Drinking Alcohol in a Multicultural Cricket Club : The Tension between Social Norm and Religious Tradition?

Authors

ŽÁKOVÁ Michaela

Year of publication 2022
Type Appeared in Conference without Proceedings
MU Faculty or unit

Faculty of Arts

Citation
Description Alcohol is a firm part of Western sporting culture, and drinking has become a routinized behaviour at many sporting events. The use of alcohol at these events has become the norm and a symbol of masculinity. However, not all individuals find this norm acceptable, for example, due to the demands of their religion. Drinking alcohol thus may cause tensions between the social norm of accepted behaviour and own tradition. The authors have already shown that these people who do not drink alcohol at sporting events are subject to ridicule, exclusion, and discrimination. This conference paper re-discusses the significance of alcohol use as a source of identity, belonging, group cohesion, interpersonal tensions, social exclusion, and discrimination.

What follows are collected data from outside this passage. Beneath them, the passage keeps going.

Estimated by a model fitted to DFT

With ML-HSE06, we obtain for the As interstitial, q = +5 in LaAlO3 [R-3c] (rhombohedral) an activation energy for migration of 2.64 eV. Calculations on F on interstitial sites in charge state +1 in SiC [F-43m] (3C) with estimated r2SCAN yield an activation energy for migration of 2.35 eV. Calculations on Cr(i) in the 0 charge state in monoclinic ZrO2 with ML-predicted r2SCAN yield an activation energy for migration of 2.39 eV. Calculations on sodium hopping via vacancies in YOF [R-3m] (rhombohedral, on Y's site, paired with a vacancy of Y, charge -5) with ML-estimated r2SCAN yield a hopping barrier for long-range diffusion of 2.65 eV.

Machine-learning estimates, not calculations

diamond, In-on-C substitution next to the C interstitial by ML-predicted HSE06 -> binding energy of the -1 complex 2.05 eV
fluorite CaF2, Ge on the Ca site next to a C atom at an interstitial site by surrogate HSE06 (remark: shallow levels aren't counted) -> distance of the +4/+2 level below the conduction band 6.37 eV
4H-SiC, In atom occupying a Si site paired with an O atom occupying a C site by ML-estimated HSE06 (remark: shallow levels aren't counted) -> position of the 0/-1 level above the VBM 2.77 eV
alpha-quartz GeO2 (space group P3121), Sc_Ge-Ni_i pair by ML-estimated HSE06 -> association energy for Sc_Ge(0) + Ni_i(+2) → Sc_Ge–Ni_i(+2) 1.07 eV
β-Si3N4, nearest-neighbour pair of one K atom in place of a host Si atom and the Mg-on-Si substitution by ML-HSE06 -> binding energy for E_F pinned at the conduction band's bottom -2.14 eV
bulk 2H-MoS2, In in place of one Mo atom next to a F atom at an interstitial site by estimated HSE06 -> binding energy (positive if they attract) (In_Mo(-1) + F_i(-1) → In_Mo–F_i(-2)) -0.21 eV
diamond cubic Si (space group Fd-3m), Cr_i-Si_i complex by estimated HSE06 -> binding energy (positive if they attract) (Fermi level at the valence band's top) 0.32 eV
α-Al2O3, C_O-Be_i pair by ML-predicted HSE06 -> neutral binding energy 6.88 eV
β-Ga2O3, substitutional Ge on the Ga site with Y occupying one Ga site as its nearest neighbour by ML-estimated HSE06 -> binding energy when E_F lies at mid-gap 0.05 eV
bulk hexagonal BN, carbon on the nitrogen site paired with zirconium substituting for boron by ML-predicted HSE06 -> binding energy of the neutral pair 3.15 eV
α-quartz SiO2, first-neighbour pair formed by As occupying one O site and an extra H atom between lattice sites by ML-predicted HSE06 (remark: shallow levels aren't counted) -> +3/+2 level, VBM-referenced 0.35 eV
B3 AlAs, Ta_Al-Zr_Al pair by ML-predicted HSE06 (remark: shallow levels aren't counted) -> thermodynamic +2/+1 level above the valence band 0.95 eV
HfO2 (space group Pca21), phosphorus at a hafnium site next to a vacant hafnium site by surrogate HSE06 -> binding energy, neutral complex from neutral partners 3.96 eV
cubic InP (space group F-43m), lithium in place of one indium atom beside an In_P substitution by ML-estimated HSE06 -> association energy for In_P(+1) + Li_In(-1) → In_P–Li_In(0) 2.13 eV
rock-salt MgO, nearest-neighbor pair of Sr at a Mg site and Be at a Mg site by ML-predicted HSE06 -> binding energy when E_F lies at the conduction band's bottom 0.43 eV
monoclinic ZrO2 (space group P21/c), Mg_Zr substitutional defect immediately neighbouring substitutional S on the O site by ML-estimated HSE06 -> energy lowering upon pairing, Mg_Zr(0) + S_O(+6) → Mg_Zr–S_O(+6) 3.28 eV
In2O3, diffusing Ru interstitials in charge state 0, bixbyite by estimated HSE06 -> migration enthalpy 1.6 eV
rhombohedral lithium tantalate, interstitial vanadium diffusion, q = 0 by ML-HSE06 -> migration barrier 1.59 eV
hexagonal GaN, C_Ga-Sr_Ga pair by surrogate HSE06 (remark: shallow levels aren't counted) -> thermodynamic +1/0 level above the valence band 0.84 eV
wurtzite AlN, complex of substitutional In on the Al sublattice and Li substituting for Al by ML-predicted HSE06 -> binding energy (positive if they attract) (In_Al(0) + Li_Al(-2) → In_Al–Li_Al(-2)) 0.02 eV
cubic Y2O3 (space group Ia-3), F on O's site next to I on O's site by estimated HSE06 (remark: shallow levels aren't counted) -> +4/+3 charge-state transition energy above the VBM 0.25 eV
Ge-I, P on Ge's site next to interstitial Li by estimated HSE06 (remark: shallow levels aren't counted) -> ε(+2/0) − E_V 0.55 eV
zinc-blende GaAs (space group F-43m), Ge replacing a Ga atom next to an extra, interstitial Ga atom by estimated HSE06 (remark: shallow levels aren't counted) -> +2/0 thermodynamic level (from VBM) 1.16 eV
HfZrO4 (space group Pc), single Ti atom replacing Zr next to the Mg-on-Zr substitution, an ordered alloy by ML-HSE06 -> neutral-state association energy 0.4 eV
2H-WSe2 (space group P63/mmc), Sc on W's site next to Zn on W's site by surrogate HSE06 -> stabilization energy of the pair in Sc_W(-1) + Zn_W(-1) → Sc_W–Zn_W(-2) 0.38 eV
zinc-blende ZnS (space group F-43m), F on S's site next to Sb on Zn's site by ML-estimated HSE06 -> binding energy (positive if they attract) (F_S(-1) + Sb_Zn(-1) → F_S–Sb_Zn(-2)) 1.13 eV
zinc-blende ZnSe, nearest-neighbour configuration of the Al_Zn substitutional defect and Sb at a site normally held by Zn by ML-estimated HSE06 (remark: shallow levels aren't counted) -> transition level above valence band (+2/+1) 1.57 eV
cubic GaP, interstitial Ni in the first coordination shell of Mg occupying one Ga site by ML-predicted HSE06 (remark: shallow levels aren't counted) -> (0/-1) level measured from the valence band maximum 0.98 eV
BeO, P substituting O and migrating via a O vacancy carrying total charge +1, wurtzite by estimated r2SCAN -> migration enthalpy 2.83 eV
bixbyite Sc2O3, scandium vacancy beside the scandium vacancy by estimated HSE06 -> fixed-charge binding energy for v_Sc(-3) + v_Sc(0) → v_Sc–v_Sc(-3) 1.05 eV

The contribution is based on ethnographic research in a multicultural cricket club in the Czech Republic where cricket club members are expatriates of different countries, cultural backgrounds, traditions, and religions; and where drinking alcohol represents a fixed part of cricket events. What is the significant role of alcohol in a diverse environment full of cultural differences? Does the use of alcohol lead to discrimination and social exclusion of selected groups of individuals? And how do the individuals themselves, who do not conform to this majority accepted social behaviour, assess the situation?